Keep customers informed about the status of their requests, even if there are no updates. Set expectations for when they can expect a resolution and follow up to ensure satisfaction.

Also, ensure that SLAs are realistic and based on customer expectations.

3. Implement Omnichannel Support

Ensure you are present in all your customers’ preferred channels – phone, email, chat, mobile apps, website, social media, and self-service options.

Integrate all the channels where you are present for your customer interactions to be seamless across all channels. Besides, it would offer your customer support personnel a single view of your customers across all channels.

4. Streamline Ticketing and Case Management

Use a robust helpdesk software to track and manage customer inquiries efficiently. Assign tickets to appropriate agents or teams based on their expertise, workload, or priority.

Categorize customer inquiries based on urgency and complexity. Prioritize high-impact and time-sensitive issues, ensuring they receive immediate attention.
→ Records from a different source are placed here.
Relaxed surfaces of ScHf7W4C12 (Pm)

Miller indices refer to the conventional cell with roughly a = 5.5 Å, b = 3.2 Å, c = 15.9 Å, beta = 90.0°. A slab's termination, or an adsorbate's site, needn't be the most stable one. Unless it was free, the lattice is the bulk crystal's, which may come from another functional.

A (100) slab (24 C, 14 Hf, 2 Sc and 8 W atoms), relaxed in r2SCAN with the first 32 atoms held:
48
Lattice="3.1781 0 0 0 15.8863 0 0 0 28.7588" pbc="T T F"
Hf 1.589 1.385 11.175
Hf 1.589 6.599 11.17
C 1.589 10.691 11.168
C 1.589 13.176 11.164
C 0 2.765 12.084
C 0 5.244 12.088
Hf 0 9.332 12.086
Hf 0 14.571 12.091
W 1.589 3.992 13.008
C 1.589 7.97 13.004
W 1.589 11.939 13.004
C 1.589 15.882 12.987
Sc 0 1.385 13.92
Hf 0 6.599 13.921
C 0 10.691 13.92
C 0 13.181 13.924
C 1.589 2.784 14.846
C 1.589 5.252 14.839
Hf 1.589 9.333 14.838
Hf 1.589 14.589 14.832
C 0 0.017 15.77
W 0 4.006 15.755
C 0 7.971 15.756
W 0 11.94 15.753
Hf 1.589 1.387 16.679
Hf 1.589 6.601 16.674
C 1.589 10.692 16.673
C 1.589 13.177 16.668
C 0 2.766 17.589
C 0 5.245 17.592
Hf 0 9.334 17.59
Hf 0 14.572 17.595
W 1.589 11.937 7.872
C 0 10.621 8.436
C 0 13.246 8.442
Hf 1.589 9.306 9.385
Hf 1.589 14.571 9.386
C 0 0.067 10.188
C 0 7.925 10.198
W 0 11.932 10.286
W 1.589 3.988 18.47
C 1.589 15.841 18.531
C 1.589 8.015 18.56
Sc 0 1.296 19.419
Hf 0 6.624 19.373
C 1.589 2.708 20.323
C 1.589 5.324 20.336
W 0 3.988 20.866

A (100) slab with H added as an adsorbate (48 C, 1 H, 28 Hf, 4 Sc and 16 W atoms), relaxed in r2SCAN with the first 80 atoms held:
97
Lattice="6.3562 0 0 0 15.8863 0 0 0 28.7588" pbc="T T F"
W 0 3.988 6.642
W 3.178 3.988 6.642
C 1.589 2.708 7.186
C 4.767 2.708 7.186
C 1.589 5.324 7.173
C 4.767 5.324 7.173
Sc 0 1.296 8.09
Sc 3.178 1.296 8.09
Hf 0 6.624 8.136
Hf 3.178 6.624 8.136
C 1.589 8.015 8.948
C 4.767 8.015 8.948
W 1.589 3.988 9.038
W 4.767 3.988 9.038
C 1.589 15.841 8.978
C 4.767 15.841 8.978
C 0 2.766 9.92
C 3.178 2.766 9.92
C 0 5.245 9.917
C 3.178 5.245 9.917
Hf 0 9.334 9.918
Hf 3.178 9.334 9.918
Hf 0 14.572 9.914
Hf 3.178 14.572 9.914
Hf 1.589 1.387 10.83
Hf 4.767 1.387 10.83
Hf 1.589 6.601 10.835
Hf 4.767 6.601 10.835
C 1.589 10.692 10.836
C 4.767 10.692 10.836
C 1.589 13.177 10.841
C 4.767 13.177 10.841
C 0 0.017 11.739
C 3.178 0.017 11.739
W 0 4.006 11.754
W 3.178 4.006 11.754
C 0 7.971 11.753
C 3.178 7.971 11.753
W 0 11.94 11.756
W 3.178 11.94 11.756
C 1.589 2.784 12.662
C 4.767 2.784 12.662
C 1.589 5.252 12.67
C 4.767 5.252 12.67
Hf 1.589 9.333 12.671
Hf 4.767 9.333 12.671
Hf 1.589 14.589 12.677
Hf 4.767 14.589 12.677
Sc 0 1.385 13.589
Sc 3.178 1.385 13.589
Hf 0 6.599 13.588
Hf 3.178 6.599 13.588
C 0 10.691 13.588
C 3.178 10.691 13.588
C 0 13.181 13.585
C 3.178 13.181 13.585
W 1.589 3.992 14.5
W 4.767 3.992 14.5
C 1.589 7.97 14.505
C 4.767 7.97 14.505
W 1.589 11.939 14.505
W 4.767 11.939 14.505
C 1.589 15.882 14.522
C 4.767 15.882 14.522
C 0 2.765 15.424
C 3.178 2.765 15.424
C 0 5.244 15.421
C 3.178 5.244 15.421
Hf 0 9.332 15.423
Hf 3.178 9.332 15.423
Hf 0 14.571 15.418
Hf 3.178 14.571 15.418
Hf 1.589 1.385 16.334
Hf 4.767 1.385 16.334
Hf 1.589 6.599 16.339
Hf 4.767 6.599 16.339
C 1.589 10.691 16.34
C 4.767 10.691 16.34
C 1.589 13.176 16.345
C 4.767 13.176 16.345
W 3.197 11.932 17.219
W 6.337 11.932 17.22
C 0.001 0.069 17.321
C 3.177 0.069 17.321
C 0.001 7.924 17.312
C 3.177 7.924 17.312
Hf 1.589 9.311 18.126
Hf 4.767 9.309 18.113
Hf 1.589 14.566 18.126
Hf 4.767 14.567 18.116
C 0.006 10.626 19.064
C 3.173 10.626 19.064
C 0.007 13.24 19.058
C 3.171 13.24 19.058
W 4.767 11.934 19.608
W 1.588 11.936 19.687
H 1.58 11.826 21.448

A (100) slab with H added as an adsorbate (48 C, 1 H, 28 Hf, 4 Sc and 16 W atoms), relaxed in r2SCAN with the first 80 atoms held:
97
Lattice="6.3562 0 0 0 15.8863 0 0 0 28.7588" pbc="T T F"
W 1.589 11.937 6.622
W 4.767 11.937 6.622
C 0 10.621 7.186
C 3.178 10.621 7.186
C 0 13.246 7.192
C 3.178 13.246 7.192
Hf 1.589 9.306 8.135
Hf 4.767 9.306 8.135
Hf 1.589 14.571 8.136
Hf 4.767 14.571 8.136
C 0 0.067 8.938
C 3.178 0.067 8.938
C 0 7.925 8.948
C 3.178 7.925 8.948
W 0 11.932 9.036
W 3.178 11.932 9.036
Hf 1.589 1.385 9.925
Hf 4.767 1.385 9.925
Hf 1.589 6.599 9.92
Hf 4.767 6.599 9.92
C 1.589 10.691 9.918
C 4.767 10.691 9.918
C 1.589 13.176 9.914
C 4.767 13.176 9.914
C 0 2.765 10.834
C 3.178 2.765 10.834
C 0 5.244 10.838
C 3.178 5.244 10.838
Hf 0 9.332 10.836
Hf 3.178 9.332 10.836
Hf 0 14.571 10.841
Hf 3.178 14.571 10.841
C 1.589 15.882 11.737
C 4.767 15.882 11.737
W 1.589 3.992 11.758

5. Self-Service Is the Way to Go

Over 50% of your customer requests are routine, mundane, and repetitive. You don’t really need a human agent to address those queries.

Use self-service options like FAQs, knowledge base, or conversational bots to handle common requests with an ability for your customers to reach live agents easily anytime during the interaction.

6. Empower Your Customer Service Teams

Empower your customer service teams to make decisions and resolve issues in your customer’s favor without constant approval.

Allow discretionary spending to a particular value for your agents to do things in favor of the customers. For instance, Ritz Carlton allows a discretionary spend of $2000 to all its employees as long as they spend it to benefit the customers.

Besides, invest in ongoing training for your customer service agents to enhance their skills and product knowledge.

7. Monitor and Analyze Performance

Continuously monitor key performance metrics, such as response time, resolution time, customer satisfaction scores (CSAT), Net Promoter Score (NPS), Customer Effort Score (CES), and customer churn rate.

These metrics would allow you to analyze data to identify bottlenecks and areas for improvement.

8. Encourage Customer Feedback

Create mechanisms for customers to provide feedback on their service experiences. Use this feedback to make necessary adjustments and show customers their opinions matter.

9. Regularly Reassess and Adapt

Customer expectations and business conditions change over time. Periodically revisit your customer service strategy and adapt it to meet evolving needs.


These nine steps can help you improve the speed to happiness in customer service, leading to higher customer satisfaction and loyalty.

Remember, excellence in customer service is an ongoing process that requires continuous refinement and adaptation.

The speed in customer service helps you fix the customer and not just the problems. Once there is agility, your customers will always want to return to you.